Rainfall will dampen Tracy for a few days this week, but February’s rains still will not make up for a dry January.
As of Monday afternoon, the seasonal total is at 5.12 inches, according to the Tracy Press rain gauge. The nearly 2 inches of rain that have fallen so far this month places this February’s total close to the average rainfall for February, with two more days of rain to go. Tracy’s average rainfall is between 12 and 14 inches per year, with the rainy season typically lasting through April.
Forecasters from the National Weather Service expect that Monday night’s rains will continue through today, tonight and Wednesday, with thunderstorms possible in northern San Joaquin Valley on Wednesday. Skies are expected to be partly cloudy or mostly cloudy through the weekend.
The weather report is good news for ski resorts, which will benefit from the fresh powder that will fall on the slopes already blanketed in snow the last few days.
Bear Valley Mountain Resort on Highway 4 in Alpine County received a reported 2 feet of fresh snow late last week and about 3 feet of snow over the weekend.
Merri Donovan, e-marketing manager for the resort, said the snow was still falling Monday morning, which works out well for skiers who have been waiting through a dry winter for fresh powder.
“Business has been great.

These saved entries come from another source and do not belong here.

Values estimated by a neural network for real and hypothetical materials (not simulated directly)

1. cubic Sn₂B₂O₇ (No. 227): ML-r2SCAN meta-GGA electron polaron binding 118 meV
2. SrLaAgTe2S (Cmcm): ML-r2SCAN+rVV10 and r2SCAN electron polaron binding 30 meV
3. Ca2MgBiSb (Cmc21): ML-r2SCAN+rVV10 and r2SCAN electron polaron binding 15 meV
4. HfTiO4 (I41md): ML-r2SCAN meta-GGA electron polaron binding 321 meV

{"formula": "orthorhombic NpSbBr6", "sg": "Ima2", "xc": "ML-r²SCAN+rVV10", "formation energy from the elements [eV/atom]": -1.3}
{"formula": "orthorhombic PdPt2S3 (palladium platinum sulfide)", "sg": "Pmmm", "xc": "ML-r²SCAN", "formation energy from the elements [eV/atom]": -0.5}
{"formula": "hexagonal Ni-Ga-Al compound NiGa2Al6", "sg": "P-62m", "xc": "ML-r²SCAN", "formation energy from the elements [eV/atom]": -0.1}
{"formula": "cubic Ti-V-Co compound Ti3VCo2", "sg": "Fd-3m", "xc": "ML-r²SCAN", "formation energy from the elements [eV/atom]": -0.2}
{"formula": "rhombohedral V16Ge7CO56", "sg": "R-3", "xc": "ML-r²SCAN", "formation energy from the elements [eV/atom]": -2.2}
{"formula": "monoclinic YAsO4", "sg": "P2_1/c", "xc": "ML-r²SCAN+rVV10", "formation energy from the elements [eV/atom]": -2.6}
{"formula": "rhombohedral La2SF4", "sg": "R-3m", "xc": "ML-r²SCAN", "formation energy from the elements [eV/atom]": -3.9}
{"formula": "ZrO(SO4)", "sg": "C2/c", "xc": "ML-r²SCAN", "formation energy from the elements [eV/atom]": -2.4}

Snowfall has definitely been later than in previous years,” she said.
The rain and snow also are good news for the state’s water managers. Michael Anderson, state climatologist for the Department of Water Resources, said this month’s precipitation totals for the state are about 140 percent of average so far for February, “so we’re starting to fill in the deficit from January,” he said.
So far, rainfall for the entire season is about 80 percent of the average in the state, and the snowpack ranges from about 60 percent of average in the northern part of the Sierra to 45 percent in the southern Sierra. He said that doesn’t worry water managers because there was so much rain and snow last spring.
“The reservoirs carried over as much as they could, which puts them at flood control stage,” he said.